Old, unopened emails could go unprotected.

The US senate's Charles Grassley has postponed a vote on a privacy bill after a flurry of amendments threatened to weaken its intent.

An original version of the Email Privacy Act was set to have required law enforcement authorities to obtain a warrant to access emails and other digital communications in the US.

The bill aims to update the Electronic Communications Privacy Act (ECPA), a law that was passed in 1986. The House Judiciary Committee passed the email privacy legislation last month, and it was unanimously approved by the House later in the month.

Speaking at as Senate meeting on Thursday, Grassley voiced his disappointment in the latest amendments.

“Most folks agree that given the way Americans use email today, it hardly makes sense that the privacy protections for an email should turn on whether it's more than 180 days old, or whether it's been opened,” he said.

“The privacy of Americans must be protected, and that privacy simply shouldn't depend on an email's age at all.”

Privacy advocates oppose the amendments, arguing that they are unnecessary and would serve to weaken the bill.

“These amendments are unnecessary because ECPA ... already permits service providers to hand over content or other records in an ‘emergency involving danger of death or serious physical injury to any person,'” wrote the Electronic Frontier Foundation's (EFF) staff attorney Sophia Cope and civil liberties legislative lead Mark Jaycox.

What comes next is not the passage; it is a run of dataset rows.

Simulation summary

Crystal & Space group & Case & Method & Remark & Result \\
\hline
TiGeO4 & Cmmm & +1.5% uniaxial strain along [001], other dimensions held & rigid-ion Morse (force field) & - & E_strain 3.406 meV per atom; uniaxial normal stress (compression negative) 7.195 GPa \\
SiGe & Amm2 & +3% shear strain between [100] and [001] & Tersoff (force field) & - & E_strain 4.119 meV per atom; shear stress τ 2.058 GPa \\
wurtzite boron phosphide & P6_3mc & -1.6% uniaxial strain along [11-20] & PET-OMat-S (machine-learned potential) & - & E_strain 3.610 meV per atom; uniaxial normal stress (compression negative) -6.126 GPa \\
tetragonal Al2CS & P-4m2 & +4.5% shear strain between [001] and [110] & MS2 & - & E_strain 8.509 meV per atom; shear stress τ 4.037 GPa \\
rhombohedral Lu2RuNi3 intermetallic & R-3m & -3.6% biaxial strain in the (10-10) plane & PET-OMat-S (machine-learned potential) & - & E_strain 30.50 meV per atom; average in-plane stress (tensile positive) -9.308 GPa \\
GeSiO4 & Cmmm & +3% shear strain between [001] and [100] & rigid-ion Morse (force field) & - & E_strain 5.346 meV per atom; shear stress τ 6.442 GPa \\
Li7TaO6 & R3 & +2.4% biaxial strain in the (0001) plane, other dimensions held & DFT-r2SCAN & - & E_strain 7.224 meV per atom; average in-plane stress (tensile positive) 4.970 GPa \\
rhombohedral CaSb2SnO6 & R3 & +2.25% shear strain between [1-100] and [0001] & MACE-MPA-0 (machine-learned potential) & - & E_strain 0.270 meV per atom; shear stress τ 0.220 GPa \\
monoclinic Al3InAsSb3 & Cm & +2% biaxial strain in the (001) plane & DFT-PBEsol & - & E_strain 6.418 meV per atom; average in-plane stress (tensile positive) 1.761 GPa \\
cubic Mg6TiO8 (magnesium titanium oxide) & Fm-3m & +1.5% uniaxial strain along [001] & rigid-ion Morse (force field) & - & E_strain 1.178 meV per atom; uniaxial normal stress (compression negative) 2.387 GPa \\
pyrochlore-type scandium disilicate & - & -3% biaxial strain in the (111) plane & DFT-PBEsol & doubtful: two programs disagree under PBEsol & E_strain 26.83 meV per atom \\
tetragonal CuAlTe2 (copper aluminum ditelluride) & I-42d & -0.8% biaxial strain in the (001) plane & optB86b-vdW+U & - & E_strain 0.688 meV per atom; average in-plane stress (tensile positive) -0.503 GPa \\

“And it is beneficial for users that service providers may withhold data when they believe that the government is fraudulently using the emergency exception to bypass due process requirements.”

“The Email Privacy Act as amended by the House Judiciary Committee hits the sweet spot for what protections Republicans and Democrats agree these communications deserve,” said the Information Technology Industry Council's (ITI) senior vice president for government affairs Andy Halataei, in a statement.

“As the Senate Judiciary Committee begins their work tomorrow, we urge Senators to avoid harmful amendments that will upset the delicate balance achieved during the House process and could prevent the bill from reaching the president's desk.”